Pix #1 - This photo (no.1) is just part of a larger one, showing some of the women who worked at Jackson Underwear Co., in 1913. The factory was at the corner of East North and Potter streets. The background of the photo shows existing buildings at that time from Main eastward. See more details in article. The rest of the photo will be printed in following articles.

Pix #2 - An up-to-date picutre of the corner at Main and North, where Cadwallader buildings stood in the early part of this century. See article for details.

Pix #3 - An up-to-date picture of East North showing the same area today, as compared with that in the background of photo No.1.

Authors Note: Today's article starts the first in a series about East North Street...a continuation of the recent series of the western end of that street. The series will provide old as well as current photos.

Old photos with today's article will either sharpen or restore memories of the first block of East North Street on the north side for older readers... and will help young readers to see that area as it was "back then".

The top portion of the large photo No.1 at the top of the page shows how the north side of the street at the corner of Main looked in earlier days.

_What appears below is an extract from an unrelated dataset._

4.788], [-3.869, 3.869, 4.788], [-3.869, 7.738, 4.788], [0.0, 0.0, 4.788], [0.0, 5.797, 6.174], [-3.872, 1.941, 6.174], [-3.88, 5.809, 6.158], [-3.871, 9.673, 6.163], [0.013, 1.93, 6.159], [-1.954, 5.798, 7.515], [-1.915, 1.939, 7.512], [1.946, 5.798, 7.531], [-1.949, 9.679, 7.53], [-5.802, 5.802, 7.533], [-1.935, 3.866, 8.892], [1.925, 7.741, 8.901], [-1.925, 7.738, 8.9], [-5.799, 7.737, 8.927], [-5.81, 3.868, 8.929], [-3.856, 7.496, 10.237], [-0.014, 0.246, 10.238], [0.001, 4.092, 10.268], [-3.872, 3.641, 10.27], [0.0, 7.739, 10.282], [-3.474, 5.581, 11.536], [-0.401, 2.158, 11.541], [0.32, 5.957, 11.829], [-0.322, 9.516, 11.835], [-3.93, 8.48, 12.402], [-3.805, 10.864, 12.402], [-1.799, 6.98, 13.202], [1.801, 8.495, 13.206], [-6.956, 5.188, 13.217], [-4.648, 6.42, 13.219], [2.099, 5.709, 13.236], [-2.1, 9.768, 13.238], [-3.698, 3.818, 13.447], [-0.173, 3.919, 13.453], [-3.994, 10.973, 14.613], [-3.748, 8.373, 14.616], [-0.199, 9.001, 14.746], [0.194, 6.483, 14.749], [-6.029, 7.131, 14.869], [-5.58, 4.472, 14.87], [-1.953, 5.108, 14.963], [-1.918, 2.634, 14.966], [-1.685, 7.369, 15.985], [1.68, 8.11, 15.985], [-4.02, 6.155, 16.083], [0.148, 1.576, 16.08], [2.129, 5.509, 16.101], [-2.133, 9.971, 16.109], [-3.676, 3.534, 16.161], [-0.197, 4.201, 16.159], [0.122, 6.475, 17.275], [-1.808, 2.582, 17.398], [-2.07, 5.153, 17.398], [-0.127, 8.999, 17.273], [-5.941, 7.077, 17.524], [-4.007, 10.955, 17.554], [-3.734, 8.386, 17.54], [-5.674, 4.532, 17.553], [2.161, 5.452, 18.784], [0.208, 1.577, 18.781], [-4.077, 6.156, 18.788], [-2.168, 10.026, 18.799], [-1.718, 7.419, 18.794], [-3.705, 3.513, 18.818], [-0.184, 4.222, 18.826], [1.717, 8.057, 18.795], [-3.734, 8.389, 20.01], [-5.672, 4.549, 20.03], [-5.929, 7.074, 19.961], [-4.013, 10.94, 20.037], [-2.1, 5.176, 20.245], [-0.118, 8.998, 20.338], [0.13, 6.457, 20.298], [-1.817, 2.583, 20.244], [-1.726, 7.409, 21.552], [-3.682, 3.558, 21.5], [-0.254, 4.205, 21.514], [1.744, 8.044, 21.544], [2.133, 5.389, 21.496], [0.205, 1.603, 21.464], [-4.105, 6.206, 21.563], [-2.126, 10.013, 21.51]]}, "structure_relaxed_in_r2scan": {"lattice_angstrom": [[3.869, 7.738, 0.0], [-7.738, 3.869, 0.0], [-2.022, 3.842, 36.636]], "species": ["Ni", "Ni", "Ni", "Ni", "Ni", "Ni", "Ni", "P", "Ni", "Zr", "Ni", "Ni", "Zr", "Zr", "Ni", "Zr", "Ni", "Ni", "P", "Zr", "Ni", "P", "P", "P", "Ni", "Ni", "Zr", "Al", "Al", "Al", "Al", "Al", "P", "P", "P", "P", "P", "Al", "Al", "Al", "Al", "Al", "P", "P", "P", "P", "P", "Al", "Al", "Al", "Al", "Al", "P", "P", "P", "P", "P", "Al", "Al", "Al", "Al", "Al", "P", "P", "P", "P", "P", "Al", "Al", "Al", "Al", "Al", "P", "P", "P", "P", "P", "Al", "Al", "Al", "Al", "Al", "P", "P", "P", "P", "P", "Al", "Al", "Al", "Al", "Al", "P", "P", "P", "P", "P", "Al", "Al", "Al", "Al", "Al", "P", "P", "P", "P", "P", "P", "Zr", "Zr", "Ni", "Ni", "Ni", "Ni", "Zr", "Zr", "Ni", "Ni", "Ni", "Ni", "Ni", "Ni", "Ni", "Ni", "Ni", "Ni", "Zr", "Zr", "Zr", "Zr", "Ni", "Ni", "Ni", "Ni", "Ni", "Ni", "Ni", "Ni", "Ni", "Ni", "Ni", "Ni", "Ni", "Ni", "Zr", "Zr", "Zr", "Zr", "Ni", "Ni", "Ni", "Ni", "Ni", "Ni", "Ni", "Ni", "Ni", "Ni", "Ni", "Ni", "Zr", "Zr", "Zr", "Zr"], "cartesian_positions_angstrom": [[-0.057, 1.331, -13.931], [-5.631, 6.411, -13.932], [-3.677, 10.389, -13.953], [1.947, 5.161, -13.846], [-1.631, 4.575, -13.573], [-1.925, 7.08, -13.593], [0.2, 8.455, -13.538], [-3.871, 2.979, -13.105], [-3.755, 5.134, -12.593], [-3.965, 7.776, -12.492], [-1.847, 9.664, -12.484], [0.046, 6.192, -12.473], [2.331, 7.51, -12.41], [0.341, 3.57, -12.338], [-2.057, 2.304, -12.09], [-6.167, 4.433, -12.085], [-2.056, 5.936, -11.118], [2.082, 5.335, -10.984], [-3.348, 9.804, -10.848], [-0.666, 8.147, -10.978], [-3.961, 3.212, -10.742], [-0.14, 1.767, -10.375], [-4.08, 5.476, -10.365], [-0.046, 5.403, -10.351], [-1.322, 3.624, -10.0], [3.098, 7.429, -9.847], [-3.879, 7.83, -9.322], [-1.622, 10.082, -9.066], [-6.015, 5.735, -8.916], [-2.466, 1.707, -9.357], [-1.907, 5.756, -8.774], [1.565, 5.853, -8.72], [-1.885, 7.86, -7.576], [1.941, 7.845, -7.564], [-5.801, 7.713, -7.478], [-1.908, 3.724, -7.644], [-5.829, 3.943, -7.414], [0.032, 7.749, -6.156], [-3.806, 3.87, -6.199], [-3.819, 7.739, -6.112], [-0.041, 0.006, -6.132], [-0.076, 3.852, -6.166], [0.0, 9.673, -4.788], [-3.869, 5.804, -4.788], [-3.869, 9.673, -4.788], [0.0, 1.935, -4.788], [0.0, 5.804, -4.788], [1.935, 5.804, -3.42], [-1.935, 1.935, -3.42], [-1.935, 5.804, -3.42], [-1.935, 9.673, -3.42], [-5.804, 5.804, -3.42], [1.935, 7.738, -2.052], [-1.935, 3.869, -2.052], [-1.935, 7.738, -2.052], [-5.804, 3.869, -2.052], [1.935, 3.869, -2.052], [-3.869, 7.738, -0.684], [0.0, 0.0, -0.684], [0.0, 3.869, -0.684], [0.0, 7.738, -0.684], [-3.869, 3.869, -0.684], [-3.869, 9.673, 0.684], [0.0, 1.935, 0.684], [0.0, 5.804, 0.684], [-3.869, 1.935, 0.684], [-3.869, 5.804, 0.684], [-1.935, 5.804, 2.052], [-1.935, 9.673, 2.052], [-5.804, 5.804, 2.052], [1.935, 5.804, 2.052], [-1.935, 1.935, 2.052], [-1.935, 7.738, 3.42], [-5.804, 3.869, 3.42], [1.935, 3.869, 3.42], [1.935, 7.738, 3.42], [-1.935, 3.869, 3.42], [0.0, 3.869, 4.788], [0.0, 7.738, 4.788], [-3.869, 3.869, 4.788], [-3.869, 7.738, 4.788], [0.0, 0.0, 4.788], [0.0, 5.797, 6.162], [-3.87, 1.941, 6.162], [-3.887, 5.808, 6.153], [-3.87, 9.673, 6.15], [0.018, 1.931, 6.153], [-1.956, 5.799, 7.514], [-1.913, 1.938, 7.513], [1.945, 5.798, 7.53], [-1.946, 9.678, 7.53], [-5.804, 5.803, 7.553], [-1.934, 3.868, 8.879], [1.918, 7.741, 8.882], [-1.92, 7.736, 8.883], [-5.782, 7.748, 8.927], [-5.826, 3.859, 8.926], [-3.832, 7.51, 10.258], [-0.039, 0.225, 10.255], [0.004, 4.084, 10.26], [-3.874, 3.652, 10.258], [-0.001, 7.738, 10.289], [-3.474, 5.586, 11.525], [-0.388, 2.149, 11.526], [0.318, 5.938, 11.81], [-0.318, 9.538, 11.809], [-3.882, 8.47, 12.428], [-3.857, 10.874, 12.423], [-1.79, 6.961, 13.203], [1.791, 8.516, 13.203], [-6.94, 5.199, 13.204], [-4.66, 6.402, 13.205], [2.092, 5.655, 13.236], [-2.092, 9.824, 13.237], [-3.698, 3.84, 13.452], [-0.176, 3.896, 13.453], [-4.011, 10.973, 14.637], [-3.725, 8.368, 14.641], [-0.205, 8.994, 14.768], [0.202, 6.48, 14.767], [-6.016, 7.161, 14.842], [-5.593, 4.442, 14.853], [-1.95, 5.096, 14.969], [-1.923, 2.641, 14.97], [-1.694, 7.356, 15.98], [1.694, 8.116, 15.976], [-4.034, 6.137, 16.07], [0.162, 1.596, 16.066], [2.14, 5.502, 16.12], [-2.144, 9.972, 16.128], [-3.678, 3.529, 16.168], [-0.194, 4.205, 16.162], [0.122, 6.479, 17.296], [-1.81, 2.581, 17.398], [-2.067, 5.151, 17.396], [-0.125, 8.991, 17.286], [-5.936, 7.082, 17.522], [-4.014, 10.964, 17.563], [-3.725, 8.375, 17.547], [-5.675, 4.522, 17.555], [2.166, 5.448, 18.792], [0.212, 1.572, 18.79], [-4.078, 6.15, 18.796], [-2.174, 10.026, 18.811], [-1.725, 7.406, 18.794], [-3.701, 3.52, 18.823], [-0.194, 4.205, 18.828], [1.725, 8.071, 18.793], [-3.722, 8.381, 20.025], [-5.672, 4.537, 20.033], [-5.925, 7.063, 19.948], [-4.024, 10.945, 20.062], [-2.119, 5.177, 20.257], [-0.121, 9.005, 20.321], [0.133, 6.46, 20.264], [-1.828, 2.584, 20.255], [-1.728, 7.4, 21.542], [-3.688, 3.559, 21.53], [-0.272, 4.217, 21.491], [1.754, 8.042, 21.517], [2.122, 5.378, 21.477], [0.213, 1.623, 21.469], [-4.129, 6.2, 21.576], [-2.128, 10.016, 21.505]]}}], "notes_on_the_results": {"notes": ["in cells 1, 2, 3 and 4 the two interfaces together are rich in the semiconductor's anions, as the search could choose among a face's endings and add atoms; a real contact with fewer to draw on could have another barrier", "in all of its cells the two crystals have mixed, so the interface isn't abrupt: the barrier there is that of the mixed layer found, and not of the contact's own crystal and face, and the interface energy includes the heat of that reaction, as far as this thin cell and short search let it go", "the search could add or remove atoms at the chemical potentials given, as if from a reservoir, and the interface energy includes what that gained; had the two crystals been their only source, with pure elements left over, the same cells would give 1.50 J/m², or less if those elements reacted in turn"]}, "run_times": ["structure search with the learned potential PET-MAD, 4 runs (164 to 196 atoms): 891 to 1,384 s each on 16 vCPUs (AMD EPYC).", "r²SCAN relaxation in our DFT code, 4 runs (164 to 196 atoms): 299 to 373 s each on 16 vCPUs (Intel Xeon).", "r²SCAN single point in our DFT code (166 atoms): 1,354 s on 16 vCPUs (Intel Xeon).", "r²SCAN single point in our DFT code, 2 runs (164 to 188 atoms): 286 to 287 s each on 16 vCPUs (AMD EPYC, Intel Xeon).", "r²SCAN single point in our DFT code (196 atoms): 193 s on 60 vCPUs (AMD EPYC)."]}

The north side buildings were owned by the Cadwallader family. They provided space for commercial establishments and living quarters on second floors. They served their era, but deterioted and were demolished.


After demolition of those buildings a filling-station, owned by C.J. Stahl, occupied the corner site until was demilished in 1983.

Photo No.2 shows that corner today, currently being used as a parking lot, and now for sale as a prospective site for a commercial or professional building.

Photo No.3 shows another current photo of that area. The Sprinkling Can... a flower, gift and craft shop, conducted by Norine Sacksteder, has occupied the west portion of the ground floor of the building for nine years.

The building has been owned by attorney Lester Huth since October 1964, and he occupies the rest of the groundfloor of his offices. The top floor has a residential apartment, and the rest of is the office of attorney Paul W. Allison.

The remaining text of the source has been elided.